In One Day I Will Write About This Place, Binyavanga Wainaina fulfills the promise of the title by returning to explore the paths he traveled while coming of age in Kenya and South Africa. Along the way, he traces the birth of his own desire to write down what he was experiencing, developing a complex narrative in which the personal and the public, the psychological and the political, are intertwined, sometimes joined harmoniously and at other times pulling in opposite directions.

Wainaina’s writing is highly impressionistic at first, gradually coalescing into sharper detail as he approaches the present day. It is a canny technique for evoking childhood memories, which at times, are a confused jumble of senses and perception:

Ciru laughs loud, her mouth wide and red. The sound jumps toward me, flapping sheets of sound, but I am lost. Arms and legs and ball are forgotten. The thousand suns are breathing. They inhale, dim and cool into the leaves, and I let myself breathe with them; then they puff light forward and exhale, warming my body.

These sensory images are intercut with stark statement of fact presented with the simple assurance of childhood knowledge:

Kenya is a peace-loving nation.

We are all pulling together, and in school we sing, harambee, which means we are pulling together, like a choir, or tug-of-war. Standing on the podium of the choir, waving a fly whisk, is a conductor, President Kenya-tta, who has red scary eyes and a beard. One day, we are told, Kenyatta’s Mercedes was stuck in the mud, and he shouted harambee, so that people would come and push and push his long Mercedes-Benz out of the mud, so we all push and pull together; we will get the Mercedes out of the mud.

The result is a narrative with its own galloping rhythm: lingering to savor a single night, then leaping suddenly across years, summing up what would usually be called historic events in a single sentence. The author’s use of the present tense throughout emphasizes the effect, drawing us in to his subjective experience of events while also creating a sense of urgent immediacy, as if we were there by his side, seeing what he saw and going where he went.

As a Western reader, one is tempted to apply Fredric Jameson’s simplistic assertion that all personal narrative in “third world texts” is in fact a “national allegory”—that the individual journey is always to be read as an allegory of the post-colonial nation. One could apply this to Wainaina’s text, but in doing so would relinquish most of the author’s intent and be left with an intellectual corpse. The beauty of Wainaina’s writing is its depiction of the individual and his interaction with his surroundings. His discussions of politics and tribalism are all based on his experiences and relations with those he meets, expressed best, perhaps, through his sensitivity for language and the way in which the multiplicity of tongues within Kenya shape personal encounters.

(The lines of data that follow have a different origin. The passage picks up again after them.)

Neural-network predictions for real and hypothetical materials (not simulated directly):

Calculations on Ca7Ge6 (Pnma) with ML-r2SCAN meta-GGA yield a modulus of rigidity (G) of 31.0 GPa.
Calculations on Y5Ti4 (P6/mmm) with ML-r2SCAN meta-GGA yield a modulus of rigidity (G) of 28.5 GPa.
With ML-r2SCAN meta-GGA, we obtain for ZrFeCo4 (F-43m) a modulus of rigidity (G) of 66 GPa.
With ML-r²SCAN+rVV10, we obtain for Os3Pd2W3O3 (C2) a modulus of rigidity (G) of 103 GPa.
Calculations on Sc3Ti3N5 (R3m) with ML-r2SCAN meta-GGA yield a modulus of rigidity (G) of 147 GPa.
Calculations on Sr2LaBi2 (Ibam) with ML-r²SCAN+rVV10 yield a modulus of rigidity (G) of 15.8 GPa.
With ML-r2SCAN meta-GGA, we obtain for Hf4VW2Sn2 (I4/mmm) a modulus of rigidity (G) of 58 GPa.
Calculations on NaDyTi2S6 (Pmn21) with ML-r2SCAN meta-GGA yield a modulus of rigidity (G) of 30.0 GPa.
With ML-r2SCAN meta-GGA, we obtain for Y5Cd2Ni21BiSb9 (P-4m2) a modulus of rigidity (G) of 45.3 GPa.
With ML-r²SCAN+rVV10, we obtain for Sr3Al2S6 (Pmma) a modulus of rigidity (G) of 25.9 GPa.
With ML-r²SCAN+rVV10, we obtain for AlSbI6 (C2/m) a modulus of rigidity (G) of 5.0 GPa.
With ML-r2SCAN meta-GGA, we obtain for PuCoSi2 (P21/m) a modulus of rigidity (G) of 80 GPa.
With ML-r2SCAN meta-GGA, we obtain for Sm2MgZnAs2O2 (P4/nmm) a modulus of rigidity (G) of 43.7 GPa.
With ML-r2SCAN meta-GGA, we obtain for La3GaO6 (Cm) a modulus of rigidity (G) of 44.0 GPa.
Calculations on Sr2SiSe4 (Pc) with ML-r²SCAN+rVV10 yield a modulus of rigidity (G) of 16.9 GPa.
Calculations on Cd8GaCu6Sn7 (P4/nmm) with ML-r2SCAN meta-GGA yield a modulus of rigidity (G) of 22.7 GPa.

## SCl2 (C2/m)
ML-r²SCAN+rVV10 shifted to the HSE06 gap results
589 nm birefringence: 0.9

## C₇H₈IN₃O₄ (Cc)
ML-r²SCAN+rVV10 shifted to the HSE06 gap results
589 nm birefringence: 0.4

## RuSm₂O₅ (P2₁)
ML-r²SCAN shifted to the HSE06 gap results
589 nm birefringence: 0.5

## ZnTl₂SiTe₄ (I-42m)
an ML model of an independent-particle absorption spectrum (r²SCAN, shifted to HSE06's gap) results
589 nm birefringence: 0.4

## MgCu3Ag2As4O14 (R-3m)
ML-r²SCAN+U shifted to the HSE06 gap results
589 nm birefringence: 0.23

## CoSiAsS (P3m1)
ML-r²SCAN+rVV10 shifted to the HSE06 gap results
589 nm birefringence: 0.6

## C₄H₈BrNO₂ (P2₁2₁2₁)
ML-r²SCAN+rVV10 shifted to the HSE06 gap results
589 nm birefringence: 0.05

## LaBiS3 (Pnma)
ML-r²SCAN shifted to the HSE06 gap results
589 nm birefringence: 0.19

## BiYF₆ (P-1)
ML-r²SCAN shifted to the HSE06 gap+SOC results
589 nm birefringence: 0.025

## NaRb₂PO₄ (C2/c)
ML-r²SCAN shifted to the HSE06 gap results
589 nm birefringence: 0.007

## BiAg₂V₃O₈ (P422)
ML-r²SCAN+U shifted to the HSE06 gap results
589 nm birefringence: 0.12

## ordered Ba₀.₅Ca₀.₅O₂ (C2)
ML-r²SCAN shifted to the HSE06 gap results
589 nm birefringence: 0.16

## MnHgAc₂Ba₂O₈ (C2/m)
ML-r²SCAN+U shifted to the HSE06 gap results
589 nm birefringence: 0.18

## TlNaCsSb (R3m)
ML-r²SCAN+rVV10 shifted to the HSE06 gap results
589 nm birefringence: 1.0

## MnMgO₂ (R-3m)
ML-r²SCAN+U shifted to the HSE06 gap results
589 nm birefringence: 0.015

## Be₃Cu₂Te₄ (P-4m2)
ML-r²SCAN+rVV10 shifted to the HSE06 gap results
589 nm birefringence: 0.06

## WCa₂O₅ (C2)
ML-r²SCAN shifted to the HSE06 gap results
589 nm birefringence: 0.09

## Pr₄Cs₂O₇ (Cmmm)
ML-r²SCAN shifted to the HSE06 gap results
589 nm birefringence: 0.04

## InPdLa₃S₇ (P6₃)
ML-r²SCAN shifted to the HSE06 gap results
589 nm birefringence: 0.11

## EuZn₄Se₅ (R3m)
ML-r²SCAN shifted to the HSE06 gap results
589 nm birefringence: 0.11

## NaAsSeS (P2₁)
ML-r²SCAN shifted to the HSE06 gap results
589 nm birefringence: 0.9

## ScZnCsF₆ (Pc)
ML-r²SCAN shifted to the HSE06 gap results
589 nm birefringence: 0.014

## Cr₄Si₄O₁₃ (P-1)
ML-r²SCAN+U shifted to the HSE06 gap results
589 nm birefringence: 0.08

## KMo(O2)2TiCl (P212121)
ML-r²SCAN shifted to the HSE06 gap results
589 nm birefringence: 0.3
A fitted model's guesses for possibly hypothetical materials:

| Formula | Symmetry | System | Functional | Remark | Result |
|---|---|---|---|---|---|
| non-crystalline B-Ni-Co (33 at.% Ni and 31 at.% Co, balance B) | - | - | ML-r²SCAN | a learned potential made the glass | formation energy per atom -0.07 eV atom⁻¹ |
| Ga16SnTeAs7P7 | No. 1 | - | ML-r²SCAN | without LO-TO splitting | maximum zone-center phonon frequency (no LO-TO splitting) 354 cm^-1 |
| KSrBO3 | No. 15 | - | ML-r2SCAN0 | without LO-TO splitting | maximum zone-center phonon frequency (no LO-TO splitting) 1325 cm^-1 |
| Nb2Ru4ZnTh | R-3m | - | ML-HSE | - | E_f -0.38 eV atom⁻¹ |
| SrTiO3/Ba0.5Pb0.5Sn0.25Ti0.75O3 heterojunction (substrate: KTa0.25Sb0.75O3(001)) | - | - | an ML model of a dielectric-dependent hybrid+SOC | this method failed a lab check | valence band offset (SrTiO3 relative to Ba0.5Pb0.5Sn0.25Ti0.75O3) -0.38 eV |
| Co4Rh5Pt | No. 20 | (310) face | ML-r²SCAN | - | E_vac − E_F 4.85 eV |
| Na2Nb4O11 | No. 167 | - | ML-HSE | - | estimated electronic band gap 4.27 eV |
| LaIr2 contact to H-terminated diamond (110) | - | - | ML-r²SCAN | - | interface energy 0.55 J/m^2 |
Estimates, from a fitted model

Columns: ML-estimated Debye temperature [K]; ML-estimated volume per atom [Å³/atom]
TaWSi: 390 15.1
Mo6Ag6Cl: 288 16.8
Er10CoPt3: 179 25
FeGaAu2: 188 15.4
V6Ti9TaP3C13: 711 10.7
Pd0.98Pt0.02: 275 14.9
IrCoGe: 300 13.0
Ti2In2MoO10: 500 11.4
Eu3Pd20Si6: 247 15.8
Mn2GaN: 428 11.7
Si6As2Pt21: 249 14.8
GeSb4Se7: 202 26
Sc5Ge4Pd4: 347 17.4
Mo2In: 366 17.2
Ce0.05La1.95Te2Rh3.5: 206 22
Sr2Mn2CoAs2O2 [I4/mmm]: 261 17.2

Q: What does ML-r2SCAN+rVV10 give for NCl4NO3 in P-42_1m?
A: The hole mass is 8 m_e.

Task: estimate the ML-DFT-r2SCAN result for K3Ce2Zn6In5Au2 in R3.
Answer: estimated band gap 0.0 eV

Q: What does ML-r2SCAN+rVV10 give for SrSnTe2 in P4/mmm?
A: The electron effective mass is 0.13 m_e.

Task: estimate the ML model of a learned potential result for amorphous silicon-antimony-sulfur (15 at.% Si, 13 at.% Sb and 72 at.% S).
Answer: density 2.5 g/cm³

# Output of a DFT surrogate for known or invented materials (not first-principles results)

| Crystal | Space group | System | Functional | Remark | Result |
|---|---|---|---|---|---|
| a-Al₂O₃/PbRe interface, with 2 interfacial O atoms per nm² | - | - | ML-r2SCAN meta-GGA | a learned potential made the glass; this method failed a lab check | EWF 4.4 eV |
| LiCaY3Al4Pt4 | Pm | - | ML-r2SCAN meta-GGA | - | bulk elastic modulus 94 GPa |
| rhombohedral ZnIn₂GeO₆ | R3 | at 300 K | ML-r2SCAN meta-GGA | - | lattice thermal conductivity without isotope scattering 7 W m⁻¹ K⁻¹ |
| Mg₂GeO₄(111)/hexagonal CdS(112̄0) interface | - | - | ML-r²SCAN+rVV10 with HSE06 band edges | - | valence band offset (Mg₂GeO₄ relative to CdS) -1.7 eV |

Later in the narrative, particularly after the author has left Kenya for a teaching position in the United States, the subject becomes explicitly political, reflecting the concerns of an engaged adult but also, I think, separation from the bonds which kept him engaged. When violence breaks out following the 2007 elections, he tries to make a break of it: “As soon as the peace agreement was signed, I left. I told myself I was done. Done with too much Kenya. I was going to apply for a green card. Visit for holidays. Save up to help get my family out if necessary. Love from a committed distance.” His resolution did not last long:

At a reading and a talk at Williams College, I embarrassed my self and burst into bad snotty tears when I started to talk about Kenya. There is no tissue. Please, please, all podiums, have tissue!

I am in the habit of Kenya. I can’t, just, leave.

Wainaina is driven by a need to absorb the experiences of those around him and then express them in his unique style, and he is at his best when he is face-to-face with his subject. The result is a rich and vivid depiction of the author’s life and a joy to read.